Discriminant Analysis

2021-05-02 | Modified: 2021-05-02

Linear Discriminant Classifier

Suppose we have two classes of data \(P_1\) and \(P_2\) corresponding to genuine and counterfeit currency distributed \(f_j(\mathbf x)\), \(j = \{1, 2\}\). Letting \(Y\) denote classes \(Y = 1\) or \(Y = 2\).
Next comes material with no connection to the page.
{"compound": "hydroxylated m-HfO2(-111) with terminal and bridging OH coverages of 2.3 and 2.3 nm⁻²", "system": "surface Hf atom (bonded to 6 O, and to N of the adsorbate; 1.8 Å below the adsorbate-free surface's top heavy atom; one of 2 alike) beside the adsorbed product of the step O-Hf(C5H5)(NMe2)2* + O3 → O-Hf(NMe2)2(C5H5O3)* (earlier: HfCp(NMe2)3 binds at O-H and loses NMe2 as HNMe2), at a coverage of 0.76/nm²", "method": "HSE06 ΔSCF on r2SCAN+rVV10 geometries", "remark": "its lab check passed, but had no case like this; its calibration, in a metal, may not carry over; the product may have lower forms; less sure for a transition metal in a compound", "core-level Hf 4f7/2 binding energy (from the vacuum level of the adsorbate-free surface, calibrated to one measured line) [eV]": 21.31}
{"compound": "α-cristobalite SiO2(101) surface with 2.4 OSi(CH3)3 and 2.4 OH groups per nm²", "system": "Hf atom (bonded to 4 Cl, and to O of the surface) of intact adsorbed HfCl4, at a coverage of 0.61/nm²", "method": "r2SCAN ΔSCF on r2SCAN+rVV10 geometries", "remark": "its lab check passed, but had no case like this; one of several forms of this termination; its calibration, in a metal, may not carry over; less sure for a transition metal in a compound", "core-level Hf 4f7/2 binding energy (from the vacuum level of the adsorbate-free surface, calibrated to one measured line) [eV]": 22.75}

We also assume the prior probabilities of class assignment as \(\mathbb P(Y = 1) = \pi_1\), \(\mathbb P(Y = 2) = \pi_2\) and \(\pi_1 + \pi_2 = 1\).

Given we have observed \(\mathbf x\) what is the probability of it belonging to class 1?

$$\mathbb P(Y = 1 \mid X = \mathbf x) = \frac{\mathbb P(Y = 1 \cap X = \mathbf x)}{\mathbb P(X = \mathbf x)} = \frac{f_1(\mathbf x)\pi_1}{f_1(\mathbf x)\pi_1 + f_2(\mathbf x)\pi_2}$$

thus Bayes rule classifies \(\mathbf x\) to the class with the highest probability:

$$\varphi(\mathbf x) = \arg \underset{j\in\{1, 2\}}\max \mathbb P(Y = j \mid X = \mathbf x).$$

In other words, we assign \(\mathbf x\) to class 1 if \(\mathbb P(Y = 1 \mid X = \mathbf x) > \mathbb P(Y = 2 \mid X = \mathbf x)\) or \(f_1(\mathbf x)\pi_1 > f_2(\mathbf x)\pi_2\).

Assuming the populations follow a normal distribution with different means but equal covariance, \(X \mid Y = j \sim \mathcal N(\mu_, \Sigma)\) We then assign \(\mathbf x\) to class 1 if

$$\begin{aligned} &\frac{f_1(\mathbf x)}{f_2(\mathbf x)} > \frac{\pi_2}{\pi_1} \\ &\Rightarrow \log \frac{f_1(\mathbf x)}{f_2(\mathbf x)} + \log \frac{\pi_1}{\pi_2} > 0 \\ &= \log \frac{\pi_1}{\pi_2} + (\mu_1 - \mu_2)^T\Sigma^{-1}\mathbf x - \frac{1}{2} (\mu_1 - \mu_2)^T\Sigma^{-1}(\mu_1 + \mu_2) > 0. \end{aligned}$$

In practice the true mean and covariance is not known for population distributions. Instead we use the sample statistic, \(\hat \mu_j = \bar{\mathbf x_j}\) for the mean and \(\hat \Sigma_j = \sum_i (x_i - \bar{\mathbf x_j})^T(x_i - \bar{\mathbf x_j}) \,/\, (n_j - 1)\) for the covariance. It is also common to specify the prior probabilites as \(\hat \pi_j = n_j \,/\, N\), where \(n_j\) is the number of observations in class \(j\).

Relaxing Constraints and Generalizing

So far we have looked at the \(K =2\) classes case. For \(K > 2\) the probability of observation \(\mathbf x\) being distributed under class \(j\) is

$$\mathbb P(Y = j \mid \mathbf x) = \frac{f_j(x)\pi_j(x)}{\sum_{k=1}^K f_k(\mathbf x)\pi_k(\mathbf x)}$$

If we assume the populations do not have the same covariance \(\Sigma_j \neq \Sigma_k\) we get Quadratic Discriminant Analysis. Gaussian assumption can be replaced for non-linear decision boundary and the non-parametric version, Naive Bayes also considers independent conditional probabilities.